EXCERPT Block Start
Edifice Complex

The little guy went big time...and the results are monumental.

Webb, the underdog turned top dog, did not get out while the getting was good, and the past two years have been a fast fall from the penthouse to the doghouse. Judging from recent projections, Denver's next mayor may have it even worse. (Most likely candidate for chief of staff: the fellow who administers the lethal injections at Cañon City -- because in this economic climate, what are the odds that he'll be asked to deliver good news on the mayor's behalf?)

But for at least a week, even as Denver's newly elected mayor starts getting fitted for office, this city will glow once more -- if not in reality, at least on the video that's being produced for the mayors' edification. That can be Webb's consolation prize for losing Denver: A World-Class City, a documentary on Denver from the '90s through today (a period that conveniently overlapped Webb's entire mayoral term) that was killed by city council when it learned that the Office of Television and Internet Services had budgeted $200,000 for the project. By then, though, Webb already had his Wellington E. Webb Municipal Office Building -- and some of OTIS's file footage should come in handy for the mayors' video.
EXCERPT Block End
» YOUR ASSIGNMENT:
Use the article about Denver's Mayor Webb to answer these questions.
1. What does the fellow named as the most likely candidate for chief of staff administer at Cañon City?
2. What period was the documentary Denver: A World-Class City meant to cover?
3. How much had the Office of Television and Internet Services budgeted for that documentary?
SOURCE MATERIAL Block Start
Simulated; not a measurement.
{"series": "Al0.75Sc0.25N with n B on cation sites, in a cell of 48 formula units, as a film at +3% strain", "what_changes": "the number n", "about": "These values are gathered from the members' own records, and the series may have further members that aren't given here. A pair of members is compared in the methods that have both. The methods disagree on it if two put it in opposite orders, each by more than any stated margin, and it's otherwise too close to tell if one is within that margin. Signs are counted likewise. A percentage is null where the mean size is within the margin. Agreement between methods doesn't show that they're right.", "quantities": [{"quantity": "the wurtzite phase's gap, in eV", "methods_and_checks": ["DFT, from structures that the learned potential PET-MAD proposed. Each semilocal functional has its own relaxations, and any other method is a single point on those of r²SCAN+rVV10. A film is a bulk cell, strained from its own composition's stress-free wurtzite phase. The gap counts a defect's level. The nearest checks against measurements follow. The HSE06 gap, against AlScN, AlBN, AlYN and ZnMgO films: 12% off on 13 values (mark 10%); the changes are 39% off; 7 of 8 go the right way. This missed our marks."], "members": [{"member": "n = 0 (Al36Sc12N48)", "r²SCAN+rVV10": 3.26, "r²SCAN": 3.31, "PBEsol": 2.73, "LDA": 2.66, "HSE06": 4.14}, {"member": "n = 4 (Al32Sc12B4N48)", "r²SCAN+rVV10": 2.25, "r²SCAN": 2.28, "PBEsol": 1.88, "LDA": 1.82, "HSE06": 3.1}], "agreement": {"margin": 0.03, "all methods": {"on_each_member's_sign": {"agree": 2, "disagree": 0}, "on_each_pair's_order": {"agree": 1, "disagree": 0}}, "r²SCAN against r²SCAN+rVV10": {"on_each_member's_sign": {"agree": 2, "disagree": 0}, "on_each_pair's_order": {"agree": 1, "disagree": 0}, "mean_difference": 0.04, "mean_absolute_difference_as_percent_of_the_mean_size": 1.5, "mean_absolute_difference_in_changes_between_members_as_percent_of_their_mean_size": 2.0}, "PBEsol against r²SCAN+rVV10": {"on_each_member's_sign": {"agree": 2, "disagree": 0}, "on_each_pair's_order": {"agree": 1, "disagree": 0}, "mean_difference": -0.45, "mean_absolute_difference_as_percent_of_the_mean_size": 16.3, "mean_absolute_difference_in_changes_between_members_as_percent_of_their_mean_size": 15.8}, "LDA against r²SCAN+rVV10": {"on_each_member's_sign": {"agree": 2, "disagree": 0}, "on_each_pair's_order": {"agree": 1, "disagree": 0}, "mean_difference": -0.515, "mean_absolute_difference_as_percent_of_the_mean_size": 18.7, "mean_absolute_difference_in_changes_between_members_as_percent_of_their_mean_size": 16.8}, "HSE06 against r²SCAN+rVV10": {"on_each_member's_sign": {"agree": 2, "disagree": 0}, "on_each_pair's_order": {"agree": 1, "disagree": 0}, "mean_difference": 0.865, "mean_absolute_difference_as_percent_of_the_mean_size": 31.4, "mean_absolute_difference_in_changes_between_members_as_percent_of_their_mean_size": 3.0}}}, {"quantity": "the barrier to uniform reversal by the layered hexagonal structure, in meV per formula unit", "methods_and_checks": ["DFT, from structures that the learned potential PET-MAD proposed. Each semilocal functional has its own relaxations, and any other method is a single point on those of r²SCAN+rVV10. A film is a bulk cell, strained from its own composition's stress-free wurtzite phase. Barriers have no measured values. The nearest checks against measurements follow, for r²SCAN+rVV10. The steepest slope of a uniform reversal's energy against its polarisation, in stress-free cells, against alloy films' coercive fields: 4.0 times as large on 9 values (mark 50%). This missed our marks. In clamped AlScN it's 6 times. Films switch by nuclei and moving walls. That slope's relative changes, against those of coercive fields: the changes are 39% off; 12 of 14 go the right way. This met our marks."], "members": [{"member": "n = 0 (Al36Sc12N48)", "r²SCAN+rVV10": 101.2, "r²SCAN": 111.4, "PBEsol": 68.4, "LDA": 60.3, "HSE06": 101.2}, {"member": "n = 4 (Al32Sc12B4N48)", "r²SCAN+rVV10": 116.3, "r²SCAN": 127.3, "PBEsol": 84.7, "LDA": 77.2, "HSE06": 119.9}], "agreement": {"margin": 2.0, "all methods": {"on_each_member's_sign": {"agree": 2, "disagree": 0}, "on_each_pair's_order": {"agree": 1, "disagree": 0}}, "r²SCAN against r²SCAN+rVV10": {"on_each_member's_sign": {"agree": 2, "disagree": 0}, "on_each_pair's_order": {"agree": 1, "disagree": 0}, "mean_difference": 10.6, "mean_absolute_difference_as_percent_of_the_mean_size": 9.7, "mean_absolute_difference_in_changes_between_members_as_percent_of_their_mean_size": 5.3}, "PBEsol against r²SCAN+rVV10": {"on_each_member's_sign": {"agree": 2, "disagree": 0}, "on_each_pair's_order": {"agree": 1, "disagree": 0}, "mean_difference": -32.2, "mean_absolute_difference_as_percent_of_the_mean_size": 29.6, "mean_absolute_difference_in_changes_between_members_as_percent_of_their_mean_size": 7.9}, "LDA against r²SCAN+rVV10": {"on_each_member's_sign": {"agree": 2, "disagree": 0}, "on_each_pair's_order": {"agree": 1, "disagree": 0}, "mean_difference": -40.0, "mean_absolute_difference_as_percent_of_the_mean_size": 36.8, "mean_absolute_difference_in_changes_between_members_as_percent_of_their_mean_size": 11.9}, "HSE06 against r²SCAN+rVV10": {"on_each_member's_sign": {"agree": 2, "disagree": 0}, "on_each_pair's_order": {"agree": 1, "disagree": 0}, "mean_difference": 1.8, "mean_absolute_difference_as_percent_of_the_mean_size": 1.7, "mean_absolute_difference_in_changes_between_members_as_percent_of_their_mean_size": 23.8}}}, {"quantity": "the barrier on the lowest free path found, in meV per formula unit", "methods_and_checks": ["DFT, from structures that the learned potential PET-MAD proposed. Each semilocal functional has its own relaxations, and any other method is a single point on those of r²SCAN+rVV10. A film is a bulk cell, strained from its own composition's stress-free wurtzite phase. On a free path the rows of atoms needn't reverse in step, so its barrier depends on the cell's size. Barriers have no measured values. The nearest checks against measurements follow, for r²SCAN+rVV10. The steepest slope of a uniform reversal's energy against its polarisation, in stress-free cells, against alloy films' coercive fields: 4.0 times as large on 9 values (mark 50%). This missed our marks. In clamped AlScN it's 6 times. Films switch by nuclei and moving walls. That slope's relative changes, against those of coercive fields: the changes are 39% off; 12 of 14 go the right way. This met our marks."], "members": [{"member": "n = 0 (Al36Sc12N48)", "r²SCAN+rVV10": 55.7, "r²SCAN": 55.5, "PBEsol": 49.1, "LDA": 48.8, "HSE06": 54.0}, {"member": "n = 4 (Al32Sc12B4N48)", "r²SCAN+rVV10": 43.3, "r²SCAN": 44.4, "PBEsol": 30.5, "LDA": 26.9, "HSE06": 44.5}], "agreement": {"margin": 2.0, "all methods": {"on_each_member's_sign": {"agree": 2, "disagree": 0}, "on_each_pair's_order": {"agree": 1, "disagree": 0}}, "r²SCAN against r²SCAN+rVV10": {"on_each_member's_sign": {"agree": 2, "disagree": 0}, "on_each_pair's_order": {"agree": 1, "disagree": 0}, "mean_difference": 0.45, "mean_absolute_difference_as_percent_of_the_mean_size": 1.3, "mean_absolute_difference_in_changes_between_members_as_percent_of_their_mean_size": 10.5}, "PBEsol against r²SCAN+rVV10": {"on_each_member's_sign": {"agree": 2, "disagree": 0}, "on_each_pair's_order": {"agree": 1, "disagree": 0}, "mean_difference": -9.7, "mean_absolute_difference_as_percent_of_the_mean_size": 19.6, "mean_absolute_difference_in_changes_between_members_as_percent_of_their_mean_size": 50.0}, "LDA against r²SCAN+rVV10": {"on_each_member's_sign": {"agree": 2, "disagree": 0}, "on_each_pair's_order": {"agree": 1, "disagree": 0}, "mean_difference": -11.7, "mean_absolute_difference_as_percent_of_the_mean_size": 23.5, "mean_absolute_difference_in_changes_between_members_as_percent_of_their_mean_size": 76.6}, "HSE06 against r²SCAN+rVV10": {"on_each_member's_sign": {"agree": 2, "disagree": 0}, "on_each_pair's_order": {"agree": 1, "disagree": 0}, "mean_difference": -0.25, "mean_absolute_difference_as_percent_of_the_mean_size": 2.9, "mean_absolute_difference_in_changes_between_members_as_percent_of_their_mean_size": 23.4}}}, {"quantity": "the polarisation that reverses by the layered hexagonal structure, in μC/cm²", "methods_and_checks": ["DFT, from structures that the learned potential PET-MAD proposed. Each semilocal functional has its own relaxations, and any other method is a single point on those of r²SCAN+rVV10. A film is a bulk cell, strained from its own composition's stress-free wurtzite phase. The nearest checks against measurements follow, for r²SCAN+rVV10. The polarisation, against the remanent one of AlScN, AlBN, AlYN, AlGdN, GaScN and ZnMgO films: 7% off on 15 values (mark 10%); the changes are 37% off; 6 of 6 go the right way. This met our marks."], "members": [{"member": "n = 0 (Al36Sc12N48)", "r²SCAN+rVV10": 96.6, "r²SCAN": 97.8, "PBEsol": 92.8, "LDA": 92.4}, {"member": "n = 4 (Al32Sc12B4N48)", "r²SCAN+rVV10": 104.8, "r²SCAN": 105.7, "PBEsol": 101.9, "LDA": 101.8}], "agreement": {"margin": 0.3, "all methods": {"on_each_member's_sign": {"agree": 2, "disagree": 0}, "on_each_pair's_order": {"agree": 1, "disagree": 0}}, "r²SCAN against r²SCAN+rVV10": {"on_each_member's_sign": {"agree": 2, "disagree": 0}, "on_each_pair's_order": {"agree": 1, "disagree": 0}, "mean_difference": 1.05, "mean_absolute_difference_as_percent_of_the_mean_size": 1.0, "mean_absolute_difference_in_changes_between_members_as_percent_of_their_mean_size": 3.7}, "PBEsol against r²SCAN+rVV10": {"on_each_member's_sign": {"agree": 2, "disagree": 0}, "on_each_pair's_order": {"agree": 1, "disagree": 0}, "mean_difference": -3.35, "mean_absolute_difference_as_percent_of_the_mean_size": 3.3, "mean_absolute_difference_in_changes_between_members_as_percent_of_their_mean_size": 11.0}, "LDA against r²SCAN+rVV10": {"on_each_member's_sign": {"agree": 2, "disagree": 0}, "on_each_pair's_order": {"agree": 1, "disagree": 0}, "mean_difference": -3.6, "mean_absolute_difference_as_percent_of_the_mean_size": 3.6, "mean_absolute_difference_in_changes_between_members_as_percent_of_their_mean_size": 14.6}}}]}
SOURCE MATERIAL Block End
» WRITTEN RESPONSE:
1. He administers the lethal injections.
2. It was meant to cover Denver from the '90s through today.
3. It had budgeted $200,000.